Reading the records below, how many lines contain "across"? Respond with a number and nothing else.

GIVEN DATA Start Marker

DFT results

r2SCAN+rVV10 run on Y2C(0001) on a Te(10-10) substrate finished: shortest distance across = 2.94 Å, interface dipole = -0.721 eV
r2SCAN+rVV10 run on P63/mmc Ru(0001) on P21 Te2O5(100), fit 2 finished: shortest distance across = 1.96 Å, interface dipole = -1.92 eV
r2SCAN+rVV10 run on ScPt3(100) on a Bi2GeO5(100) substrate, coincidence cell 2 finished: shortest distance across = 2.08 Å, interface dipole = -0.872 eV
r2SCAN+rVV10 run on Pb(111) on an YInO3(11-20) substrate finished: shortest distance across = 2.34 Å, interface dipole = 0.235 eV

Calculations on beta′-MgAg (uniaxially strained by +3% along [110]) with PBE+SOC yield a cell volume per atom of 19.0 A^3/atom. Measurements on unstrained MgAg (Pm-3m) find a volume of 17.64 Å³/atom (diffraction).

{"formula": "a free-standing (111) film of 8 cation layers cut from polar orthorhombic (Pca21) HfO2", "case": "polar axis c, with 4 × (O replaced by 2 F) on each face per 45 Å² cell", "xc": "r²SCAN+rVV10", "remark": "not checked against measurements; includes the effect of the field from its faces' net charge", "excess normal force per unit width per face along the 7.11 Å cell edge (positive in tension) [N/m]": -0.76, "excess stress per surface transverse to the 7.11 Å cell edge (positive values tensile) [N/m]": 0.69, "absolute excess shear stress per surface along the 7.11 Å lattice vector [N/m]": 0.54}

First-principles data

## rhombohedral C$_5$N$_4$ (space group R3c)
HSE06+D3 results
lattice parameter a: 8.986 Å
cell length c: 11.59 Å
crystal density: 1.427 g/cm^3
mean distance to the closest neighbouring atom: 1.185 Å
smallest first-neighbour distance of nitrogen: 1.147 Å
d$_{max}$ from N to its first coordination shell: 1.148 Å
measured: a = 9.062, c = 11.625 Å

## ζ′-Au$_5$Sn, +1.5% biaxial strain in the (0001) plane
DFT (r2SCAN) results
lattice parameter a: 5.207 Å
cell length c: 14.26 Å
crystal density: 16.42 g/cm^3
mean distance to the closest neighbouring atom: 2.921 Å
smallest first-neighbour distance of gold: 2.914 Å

GIVEN DATA End Marker
GIVEN DATA Start Marker

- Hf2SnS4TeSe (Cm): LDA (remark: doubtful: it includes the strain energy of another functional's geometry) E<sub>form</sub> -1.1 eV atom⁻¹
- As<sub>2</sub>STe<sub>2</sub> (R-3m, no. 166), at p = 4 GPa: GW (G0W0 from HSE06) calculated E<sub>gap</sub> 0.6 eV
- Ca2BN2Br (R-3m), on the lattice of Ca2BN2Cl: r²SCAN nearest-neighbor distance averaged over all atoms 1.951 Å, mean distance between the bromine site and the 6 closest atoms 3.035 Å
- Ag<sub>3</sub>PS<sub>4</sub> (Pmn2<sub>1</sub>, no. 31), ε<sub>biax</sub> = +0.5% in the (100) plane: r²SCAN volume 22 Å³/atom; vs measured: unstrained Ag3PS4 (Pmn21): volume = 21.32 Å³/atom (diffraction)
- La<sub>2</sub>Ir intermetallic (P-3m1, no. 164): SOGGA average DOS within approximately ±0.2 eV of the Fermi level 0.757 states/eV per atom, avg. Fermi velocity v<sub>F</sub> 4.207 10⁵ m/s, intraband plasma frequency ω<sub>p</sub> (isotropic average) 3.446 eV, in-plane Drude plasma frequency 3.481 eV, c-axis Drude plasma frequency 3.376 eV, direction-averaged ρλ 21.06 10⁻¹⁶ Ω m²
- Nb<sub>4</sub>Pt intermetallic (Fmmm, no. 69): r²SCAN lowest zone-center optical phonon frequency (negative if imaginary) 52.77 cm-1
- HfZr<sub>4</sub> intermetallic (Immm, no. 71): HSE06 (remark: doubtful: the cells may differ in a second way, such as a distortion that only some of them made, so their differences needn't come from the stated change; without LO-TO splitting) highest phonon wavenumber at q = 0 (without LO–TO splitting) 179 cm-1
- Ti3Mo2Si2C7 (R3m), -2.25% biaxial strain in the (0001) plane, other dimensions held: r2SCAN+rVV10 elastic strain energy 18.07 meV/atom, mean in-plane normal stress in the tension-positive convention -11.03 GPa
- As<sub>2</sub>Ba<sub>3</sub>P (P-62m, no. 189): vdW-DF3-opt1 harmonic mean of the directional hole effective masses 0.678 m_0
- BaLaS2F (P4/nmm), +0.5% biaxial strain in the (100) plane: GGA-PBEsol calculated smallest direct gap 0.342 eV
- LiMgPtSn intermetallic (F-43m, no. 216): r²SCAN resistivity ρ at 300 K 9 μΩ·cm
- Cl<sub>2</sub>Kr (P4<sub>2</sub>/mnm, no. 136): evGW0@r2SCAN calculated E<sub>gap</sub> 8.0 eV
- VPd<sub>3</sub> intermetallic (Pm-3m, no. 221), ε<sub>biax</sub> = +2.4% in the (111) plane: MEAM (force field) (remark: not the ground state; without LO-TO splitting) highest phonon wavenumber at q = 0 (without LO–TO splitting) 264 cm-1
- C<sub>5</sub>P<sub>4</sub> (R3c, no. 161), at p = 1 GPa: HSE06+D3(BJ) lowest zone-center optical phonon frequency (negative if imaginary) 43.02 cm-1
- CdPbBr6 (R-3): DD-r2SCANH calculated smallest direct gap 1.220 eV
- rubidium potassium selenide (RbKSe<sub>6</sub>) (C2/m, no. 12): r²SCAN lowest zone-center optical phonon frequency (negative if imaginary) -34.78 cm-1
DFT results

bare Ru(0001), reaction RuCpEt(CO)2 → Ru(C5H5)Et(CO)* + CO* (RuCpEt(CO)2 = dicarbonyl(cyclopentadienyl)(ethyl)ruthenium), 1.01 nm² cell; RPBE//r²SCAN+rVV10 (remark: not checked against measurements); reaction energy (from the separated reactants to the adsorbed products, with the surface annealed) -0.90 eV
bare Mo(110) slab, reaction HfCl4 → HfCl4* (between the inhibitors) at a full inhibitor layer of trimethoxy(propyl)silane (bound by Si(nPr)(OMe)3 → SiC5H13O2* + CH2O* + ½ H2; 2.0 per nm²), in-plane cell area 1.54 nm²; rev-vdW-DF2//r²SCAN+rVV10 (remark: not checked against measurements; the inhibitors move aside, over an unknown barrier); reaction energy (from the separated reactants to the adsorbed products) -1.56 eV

GIVEN DATA End Marker

▶ TASK RESULT:
4